Liberian Kreyol (Liberian Pidgin English, Vernacular Liberian English) is an English-based pidgin spoken in Liberia. Also known as Kolokwa, was spoken by 1,500,000 people as a second language (1984 census) which is about 70% of the population in that time. Today the knowledge of some form of English is even more widespread. It is historically and linguistically related to Merico, a creole spoken in Liberia, but is grammatically distinct from it. There are regional dialects such as the Kru Pidgin English used by the Kru fishermen.
|Liberian Pidgin English|
1.5 million L2 speakers (1984 census)
Liberian Kreyol language developed from Liberian Interior Pidgin English, the Liberian version of West African Pidgin English, though it has been significantly influenced by Liberian Settler English, itself based on American English, particularly Ebonics and Southern American English. Its phonology owes much to Liberia's Niger–Congo languages.
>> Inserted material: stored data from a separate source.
cubic aluminium arsenide, Cu_i diffusion, path: the lowest for long-range travel, charge +1 | DFT-PBEsol (remark: not checked against measurements) | lowest eigenvalue of the saddle-point elastic dipole tensor relative to the orientation-averaged ground state (positive for lattice expansion): -0.6 eV | ΔP2 (ΔP1 ≤ ΔP2 ≤ ΔP3), principal values of the saddle-point elastic dipole minus the orientation-averaged ground-state dipole, positive = expansive: -0.3 eV | largest principal value of the saddle-point elastic dipole tensor relative to the orientationally averaged ground-state dipole tensor (positive for lattice expansion): -0.3 eV
α-quartz silicon(IV) oxide, Fe_i diffusion, path: the lowest for long-range travel along one line, charge +1 | hybrid DFT (HSE06) (remark: the supercell may bias an open shell's anisotropy; not checked against measurements) | lowest eigenvalue of the saddle-point elastic dipole tensor relative to the orientation-averaged ground state (positive for lattice expansion): -3.3 eV | ΔP2 (ΔP1 ≤ ΔP2 ≤ ΔP3), principal values of the saddle-point elastic dipole minus the orientation-averaged ground-state dipole, positive = expansive: -1.2 eV | largest principal value of the saddle-point elastic dipole tensor relative to the orientationally averaged ground-state dipole tensor (positive for lattice expansion): 1.3 eV
molybdenum (Im-3m), C_i diffusion, path: the lowest for long-range travel | RPBE (remark: the same calculation in PBEsol missed its lab check) | lowest eigenvalue of the saddle-point elastic dipole tensor relative to the orientation-averaged ground state (positive for lattice expansion): -6.9 eV | ΔP2 (ΔP1 ≤ ΔP2 ≤ ΔP3), principal values of the saddle-point elastic dipole minus the orientation-averaged ground-state dipole, positive = expansive: 6.1 eV | largest principal value of the saddle-point elastic dipole tensor relative to the orientationally averaged ground-state dipole tensor (positive for lattice expansion): 6.1 eV
anatase (titanium(IV) oxide), Li_i diffusion, path: the lowest for long-range travel, charge +1 | DFT (r2SCAN) (remark: not checked against measurements) | lowest eigenvalue of the saddle-point elastic dipole tensor relative to the orientation-averaged ground state (positive for lattice expansion): -4.5 eV | ΔP2 (ΔP1 ≤ ΔP2 ≤ ΔP3), principal values of the saddle-point elastic dipole minus the orientation-averaged ground-state dipole, positive = expansive: 1.4 eV | largest principal value of the saddle-point elastic dipole tensor relative to the orientationally averaged ground-state dipole tensor (positive for lattice expansion): 4.0 eV
fcc elemental rhodium, migration of the Cu_Rh–V_Rh pair, path: the lowest for long-range travel | DFT (r2SCAN) (remark: a rival form or path lies close; the same calculation in PBEsol missed its lab check) | lowest eigenvalue of the saddle-point elastic dipole tensor relative to the orientation-averaged ground state (positive for lattice expansion): -0.6 eV | ΔP2 (ΔP1 ≤ ΔP2 ≤ ΔP3), principal values of the saddle-point elastic dipole minus the orientation-averaged ground-state dipole, positive = expansive: 0.8 eV | largest principal value of the saddle-point elastic dipole tensor relative to the orientationally averaged ground-state dipole tensor (positive for lattice expansion): 10.7 eV
cubic Y2O3 (Ia-3), Cl migration by the interstitial mechanism, path: the lowest for long-range travel, charge -1 | hybrid DFT (HSE06) (remark: a rival form or path lies close; not checked against measurements) | lowest eigenvalue of the saddle-point elastic dipole tensor relative to the orientation-averaged ground state (positive for lattice expansion): -2.1 eV | ΔP2 (ΔP1 ≤ ΔP2 ≤ ΔP3), principal values of the saddle-point elastic dipole minus the orientation-averaged ground-state dipole, positive = expansive: 1.2 eV | largest principal value of the saddle-point elastic dipole tensor relative to the orientationally averaged ground-state dipole tensor (positive for lattice expansion): 7.1 eV
Al (Fm-3m), Sn migration by the vacancy mechanism, path: the lowest for long-range travel, on Al's site, paired with a vacancy of Al | DFT (r2SCAN) (remark: the same calculation in PBEsol missed its lab check) | lowest eigenvalue of the saddle-point elastic dipole tensor relative to the orientation-averaged ground state (positive for lattice expansion): -0.5 eV | ΔP2 (ΔP1 ≤ ΔP2 ≤ ΔP3), principal values of the saddle-point elastic dipole minus the orientation-averaged ground-state dipole, positive = expansive: 2.0 eV | largest principal value of the saddle-point elastic dipole tensor relative to the orientationally averaged ground-state dipole tensor (positive for lattice expansion): 5.9 eV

It has been analyzed having a post-creole continuum. As such, rather than being a pidgin wholly distinct from English, it is a range of varieties that extend from the highly pidginized to one that shows many similarities to English as spoken elsewhere in West Africa. This is just an everyday talk in Liberia just for short.
Kreyol originated in Liberia among the Settlers, the free English-speaking African Americans from the Southern United States who emigrated to Liberia between 1819 and 1860. It has since borrowed some words from French and from other West African languages.